Img Classificaiton-Distributed

Distributed training with horovod

Horovod is a distributed training framework based on MPI. Horovod is only available with TensorFlow version 1.12 or newer.

  1. Access the SageMaker zstudio you started earlier.
  2. On the left sidebar, navigate into MLAI/Script-mode/keras_cifar10 folder, double click on TF_keras_CIFAR10_ScriptMode_Distributed.ipynb to open it.
  3. You are now ready to begin the notebook.

To enable Horovod, we need to add the following code to our script:

import horovod.keras as hvd
hvd.init()
config = tf.ConfigProto()
config.gpu_options.allow_growth = True
config.gpu_options.visible_device_list = str(hvd.local_rank())
K.set_session(tf.Session(config=config))

Add the following callbacks:

hvd.callbacks.BroadcastGlobalVariablesCallback(0)
hvd.callbacks.MetricAverageCallback()

Configure the optimizer:

opt = Adam(lr=learning_rate * size, decay=weight_decay)
opt = hvd.DistributedOptimizer(opt)

Now, in the notebook:

  1. To run the training job with multiple instances in a distributed fashion, set train_instance_count to a number larger than 1.

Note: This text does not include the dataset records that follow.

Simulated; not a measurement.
{"formula": "K2SrCdSb2", "space_group": "Pmc2_1", "property": "Pockels effect", "method": {"name": "r²SCAN perturbation theory for χ⁽²⁾, the Raman tensors and the Born charges, and r²SCAN+rVV10 finite displacements for the vibrations at Γ, in a clamped cell at 0 K and at low optical frequency", "program": "The DFT code, with our own scripts for combining those by Veithen, Gonze and Ghosez's formula", "known_error": "In our tests on three crystals whose gaps in r²SCAN are under 1.5 eV, CdSe's r was 0.9 times the measured one, GaAs's 1.4 times, and CuCl's had the wrong sign."}, "notes": ["r is in Voigt's notation, with x, y and z along a, b and c. Symmetry gives the entries that aren't listed, and all change sign in the inverted crystal.", "Each largest value is over all polarisations of the light and directions of the field. The field's sense, which isn't given, is the one that makes r positive, and its parts' signs follow that.", "A field E changes the refractive index n by −n³rE/2.", "A direction in square brackets is a lattice vector's.", "The values leave out spin–orbit coupling.", "The remaining notes are on the crystal's structure and ground state.", "Without spin–orbit coupling, a narrow gap in r²SCAN+rVV10 of a compound of Sb, Te, Hg or Tl can be too wide as well as too narrow.", "With spin–orbit coupling a gap in r²SCAN+rVV10 is usually too narrow, so it needn't be nearer the real one than the gap without."], "values": {"largest_r_pm_per_V": 3.05, "largest_n3r_pm_per_V": 60.0, "largest_n3r_over_the_permittivity_along_the_field_pm_per_V": 4.23, "of_the_largest_r": {"light_polarised": "along b", "field": "along c", "electrons_part_pm_per_V": 2.27, "ions_part_pm_per_V": 0.78, "clamped_permittivity_along_the_field": 15.9, "vibrations_that_give_most": [{"frequency_cm-1": 63, "part_pm_per_V": 0.47, "kinetic_energy": "50% on Cd, 24% on K, 14% on Sr and 12% on Sb"}, {"frequency_cm-1": 78, "part_pm_per_V": -0.41, "kinetic_energy": "68% on K, 13% on Sb and 13% on Cd"}, {"frequency_cm-1": 105, "part_pm_per_V": 0.39, "kinetic_energy": "63% on K and 27% on Sb"}]}, "of_the_largest_n3r": {"light_polarised": "at θ = 71° from z and φ = 90° from x", "field": "at θ = 26° from z and φ = 90° from x", "refractive_index": 2.729, "r_pm_per_V": 2.95, "electrons_part_pm_per_V": 1.96, "ions_part_pm_per_V": 1.0, "vibrations_that_give_most": [{"frequency_cm-1": 112, "part_pm_per_V": 0.46, "kinetic_energy": "49% on Sr and 45% on Sb"}, {"frequency_cm-1": 105, "part_pm_per_V": 0.36, "kinetic_energy": "63% on K and 27% on Sb"}]}, "of_the_largest_n3r_over_the_permittivity": {"light_polarised": "along [011]", "field": "at θ = 64° from z and φ = 90° from x", "refractive_index": 2.82, "r_pm_per_V": 2.55, "electrons_part_pm_per_V": 1.52, "ions_part_pm_per_V": 1.02, "clamped_permittivity_along_the_field": 13.5, "vibrations_that_give_most": [{"frequency_cm-1": 112, "part_pm_per_V": 0.46, "kinetic_energy": "49% on Sr and 45% on Sb"}, {"frequency_cm-1": 83, "part_pm_per_V": 0.21, "kinetic_energy": "39% on Cd, 37% on Sr and 20% on K"}]}, "r_pm_per_V": {"r23": 3.05, "r42": 2.12, "r51": -0.69, "r33": -0.66, "r13": 0.5}, "electrons_parts_pm_per_V": {"r23": 2.27, "r42": 1.8, "r51": -0.6, "r33": -3.63, "r13": -0.58}, "ions_parts_pm_per_V": {"r23": 0.78, "r42": 0.32, "r51": -0.09, "r33": 2.98, "r13": 1.09}, "refractive_indices_for_light_polarised": {"along a": 3.066, "along b": 2.698, "along c": 3.029}}, "structure": {"cell": {"a": 4.942, "b": 9.827, "c": 8.185}, "sites": [["K", "2a", 0, 0.1616, 0], ["K", "2b", 0.5, 0.0761, 0.3141], ["Sr", "2a", 0, 0.4544, 0.343], ["Cd", "2b", 0.5, 0.3241, 0.6884], ["Sb", "2a", 0, 0.1844, 0.5904], ["Sb", "2b", 0.5, 0.3898, 0.0576]], "relaxed_in": "r²SCAN+rVV10", "starting_structure": "a calculated one from the Materials Project"}, "ground_state": {"method": "r²SCAN+rVV10", "program": "dft", "energy_above_hull_meV_per_atom": 0, "magnetic_order": "none"}, "notes_on_the_results": {"notes": ["The electrons' response keeps r²SCAN's own gap, which is about 0.7 eV on its k-mesh, though a mesh can miss the band edges. The cell is clamped, as above its acoustic resonances, so the part that a piezoelectric strain adds is left out."]}, "run_times": {"this_property": ["r²SCAN DFPT Raman tensors and χ⁽²⁾ with their ground state (12 atoms, 45 k-points, 385-point k-mesh for the density and further k-points of its own for the field's response): 28 min on 16 vCPUs (Intel Xeon).", "r²SCAN+rVV10 finite-difference Γ-point phonons with their ground state (12 atoms, 108 k-points): 6.0 min on 16 vCPUs (Intel Xeon).", "r²SCAN DFPT permittivity and Born charges with their ground state (12 atoms, 108 k-points, further k-points of its own for the field's response): 3.7 min on 16 vCPUs (Intel Xeon).", "Together these used 10 vCPU-hours."]}}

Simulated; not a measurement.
{"formula": "Sr2CoIn3", "space_group": "P6_3/mmc", "property": "orbital make-up of the electronic states", "method": {"name": "r²SCAN, with Löwdin's projections of the states", "program": "our DFT code", "known_error": "In our tests on 61 crystals, our DFT code and VASP agreed within 0.05 eV on a centre and 1 point on a share nine times in ten, but another choice of orbitals often changes a share by 10 to 60% of itself, and typically moves a centre by 0.1 eV, or by 0.3 for an early metal's d and 0.7 for a metal's p."}, "notes": ["Our DFT code projects the states on free atoms' orbitals, made orthogonal by Löwdin's method, and our own script averages over energy, so counts and shares are approximate.", "A shell's centre is the mean energy of the middle 80% of its filled states, over all its element's atoms, and its marks are the means around their 10% and 90% points. Its count includes its share of the bonds, so a formally empty shell has one too.", "Energies are from the Fermi level, and states are counted down to −12 eV, or −17 for In 5s and In 5p. A shell may have gaps between its marks, so its centre is a mean and needn't be a level. Weight in a distant band can pull a mark far out, and the centre too.", "Densities of states are of both spins, and are converged to about 5%, except beside narrow peaks and in dips. Those at the Fermi level are averaged over about 0.1 eV, so beside a steep edge they take in its tail.", "The rest of the states lies in shells that aren't named, such as most elements' outer s, or in no orbital, as between the atoms. Most metals' empty p shells aren't projected on, so their neighbours' counts and shares take in part of that weight.", "The empty d shell of Sr is projected on for the shares, and not for the counts.", "The d shell of Sr is wide enough to take in part of the neighbours' states, so its weight at the Fermi level can be too high.", "These states are calculated without spin–orbit coupling, which would split In 5p.", "The remaining notes are on the crystal's structure and ground state.", "r²SCAN puts the magnetic metals Cr, Fe and Co too low in energy beside many of their compounds, so one that has been made can seem unstable, most of all where that element is among its competing phases.", "r²SCAN can give a metal moments that are too large, or that the real one lacks, and can choose the wrong order."], "structure": {"cell": {"a": 6.262, "c": 9.276}, "sites": [["Sr", "4f", "1/3", "2/3", 0.0572], ["Co", "2a", 0, 0, 0], ["In", "6h", 0.8394, 0.6788, 0.25]], "relaxed_in": "r²SCAN", "starting_structure": "a guess, made by putting other elements into a known structure and scaling its cell"}, "values": {"filled_shells": {"Co 3d": {"electrons_per_atom": 7.7, "centre_eV": -2.42, "lower_mark_eV": -3.7, "upper_mark_eV": -1.1}, "In 5s": {"electrons_per_atom": 1.3, "centre_eV": -5.43, "lower_mark_eV": -7.9, "upper_mark_eV": -2.0}, "In 5p": {"electrons_per_atom": 2.7, "centre_eV": -2.24, "lower_mark_eV": -6.0, "upper_mark_eV": -0.4}}, "states_at_the_fermi_level_per_eV_per_atom": 0.52, "mean_states_per_eV_per_atom_in_ranges_from_the_fermi_level": {"−1.5 to 0 eV": 0.67, "−0.3 to 0 eV": 0.49, "0 to 0.3 eV": 0.46, "0 to 1.5 eV": 0.59}, "shares_at_the_fermi_level_percent": {"In 5p": 41, "Sr 4d": 25, "Co 3d": 22, "In 5s": 6, "the rest": 6}, "states_at_the_fermi_level_per_eV_per_atom_of_its_element": {"Sr 4d": 0.4, "Co 3d": 0.69, "In 5s": 0.059, "In 5p": 0.42}}, "ground_state": {"method": "r²SCAN", "program": "our DFT code", "energy_above_hull_meV_per_atom": 213, "magnetic_order": "antiferromagnetic"}, "notes_on_the_results": {"notes": ["Within 1.5 eV of the Fermi level the density of states, per eV and atom and averaged over about 0.1 eV, is highest (1.35) at the lower end of that range. Within 1.5 eV of the Fermi level it is lowest (0.42) at +0.40 eV."]}, "run_times": {"this_property": ["Our DFT code, r²SCAN single point with density of states, 2 runs (24 atoms, 96 k-points, 462-point k-mesh for the density of states, spin-polarised): 3.0 to 3.3 min each on 16 vCPUs (AMD EPYC).", "Of these, the runs added for the analysis of the shells (methods run: r²SCAN) used 49 vCPU-minutes.", "Of these, the runs added for the analysis of the Fermi level (methods run: r²SCAN) used 53 vCPU-minutes.", "A calculation may also rest on runs that weren't added for it."]}}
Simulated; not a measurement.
{"formula": "Co2Ni", "space_group": "Immm", "property": "relaxed structure and formation energy", "method": {"name": "r²SCAN", "program": "dft", "known_error": "On magnetic metals in our tests, it missed measured formation enthalpies by 0.08 eV per atom and volumes by 2% on average. Its competing phases and elements may have used any of our builds. Put on one zero, their energies agreed within 0.13 meV per atom in nine of ten, but about one magnetic run in fifty ended in another state."}, "notes": ["A learned potential took the relaxation's first steps, and DFT finished it. No distortion of lower symmetry was looked for, except any that an order of spins or orbitals brings, so the crystal may be unstable against one.", "The hull is built from a list of measured and predicted phases of these elements, in the same method. Most of those were relaxed by a learned potential and then loosely by DFT, which in a few left the potential's cell as it was.", "In our tests the cohesive energies of 22 transition metals missed by 0.4 eV per atom on average, and a compound carries its elements' errors in proportion.", "The states at the Fermi level are averaged over about 0.1 eV.", "The formation energy is relative to ferromagnetic fcc Co (lower in r²SCAN than its usual form) and ferromagnetic fcc Ni.", "r²SCAN puts the magnetic metals Cr, Fe and Co too low in energy beside many of their compounds, so one that has been made can seem unstable, most of all where that element is among its competing phases. In our tests, the formation energies of CoSb, Co₂P, Zr₂Co, HfCo₂, FeGe, FeSi and Cr₃Si lay about 0.1 to 0.2 eV per atom above measured ones, but those of Pt's alloys with Cr or Fe (CrPt₃, FePt, FePt₃ and Fe₃Pt) lay about as far below.", "r²SCAN can give a metal moments that are too large, or that the real one lacks, and can choose the wrong order."], "caution": "Some of these results are doubtful; see the notes after them.", "structure": {"cell": {"a": 2.42, "b": 3.581, "c": 7.364}, "sites": [["Co", "4i", 0, 0, 0.3335], ["Ni", "2a", 0, 0, 0]], "relaxed_in": "r²SCAN", "before_relaxation": {"source": "a calculated one from the Alexandria database", "space_group": "Immm", "cell": {"a": 2.463, "b": 3.56, "c": 7.443}, "sites": [["Co", "4i", 0, 0, 0.3321], ["Ni", "2a", 0, 0, 0]]}}, "values": {"formation_energy_eV_per_atom": 0.018, "energy_above_hull_meV_per_atom": 40, "cohesive_energy_eV_per_atom": 4.68, "band_gap_eV": 0.0, "states_at_fermi_level_per_eV_per_atom": 1.06, "unenhanced_sommerfeld_coefficient_mJ_per_K2_per_mol_of_atoms": 2.49, "density_g_per_cm3": 9.19, "volume_Å3_per_atom": 10.64, "magnetic_order": "ferromagnetic", "kind_of_order_is_decided_in_this_method": true, "net_moment_μB_per_formula_unit": 4.34, "dimensions_of_bonding": 3, "is_polar": false, "nearest_neighbours_Å": {"Co–Co": 2.42, "Ni–Ni": 2.42}, "neighbours": {"Co": "7 Co (2 at 2.42, 1 at 2.45 and 4 at 2.49 Å) and 5 Ni (1 at 2.46 and 4 at 2.48 Å) [cuboctahedron]", "Ni": "2 Ni at 2.42 Å and 10 Co (2 at 2.46 and 8 at 2.48 Å) [cuboctahedron]"}, "lowest_mixture_of_other_formulas": [{"formula": "Co3Ni", "space_group": "P6_3/mmc", "share_of_atoms": 0.667, "formation_energy_eV_per_atom": -0.021, "structure_is_from": "the Materials Project"}, {"formula": "CoNi", "space_group": "Pmma", "share_of_atoms": 0.333, "formation_energy_eV_per_atom": -0.024, "structure_is_from": "our own calculations"}], "energy_above_that_mixture_meV_per_atom": 40}, "notes_on_the_results": {"notes": ["In a separate calculation of its elastic constants at 0 K, a strain lowered the structure's energy, so it came out mechanically unstable. These values are for it undistorted.", "Another structure of this formula, one from Alexandria in space group Cmcm, lies 25 meV per atom below the crystal. That structure has a formation energy of −0.007 eV per atom and 10.6 Å³ per atom, and is listed with 6 atoms in its primitive cell. On its own mesh of k-points, that structure's gap is zero in r²SCAN."]}, "run_times": {"relaxation_and_ground_state": ["The learned potential PET-OMat, first guess at the structure, which DFT may not use (3 atoms): 10 s on 4 vCPUs (AMD EPYC).", "r²SCAN single point, 14 runs: from 6 s (3 atoms, 243 k-points, spin-polarised) to 23 s (6 atoms, 800 k-points, spin-polarised, light settings) on 4 vCPUs (AMD EPYC), summing to 3.4 min.", "r²SCAN single point, 2 runs (spin-polarised): 9 s (12 atoms, 384 k-points, light settings) and 16 s (6 atoms, 1,584 k-points) on 16 vCPUs (AMD EPYC).", "r²SCAN relaxation (3 atoms, 1,125 k-points, spin-polarised, 11 steps): 28 s on 4 vCPUs (AMD EPYC).", "r²SCAN relaxation, 6 runs (spin-polarised): from 14 s (6 atoms, 576 k-points, 2 steps) to 48 s (6 atoms, 1,350 k-points, 12 steps) on 16 vCPUs (AMD EPYC), summing to 2.8 min.", "r²SCAN single point with band energies (3 atoms, 6,561 k-points, bands at 1,008 k-points, spin-polarised): 17 s on 16 vCPUs (AMD EPYC).", "Together these used 72 vCPU-minutes."]}}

  2. We should set the distributions parameter to configure which distributed training strategy to use. To start a distributed training job with Horovod, configure the job distribution:

    distributions = {'mpi': {
                        'enabled': True,
                        'processes_per_host': # Number of Horovod processes per host
                            }
                    }
    
    estimator_dist = TensorFlow(base_job_name='dist-cifar10-tf',
                        entry_point='cifar10_keras_main.py',
                        source_dir=source_dir,
                        role=role,
                        framework_version='1.12.0',
                        py_version='py3',
                        hyperparameters=hyperparameters,
                        train_instance_count=2,
                        train_instance_type='ml.p3.2xlarge',
                        metric_definitions=keras_metric_definition,
                        distributions=distributions)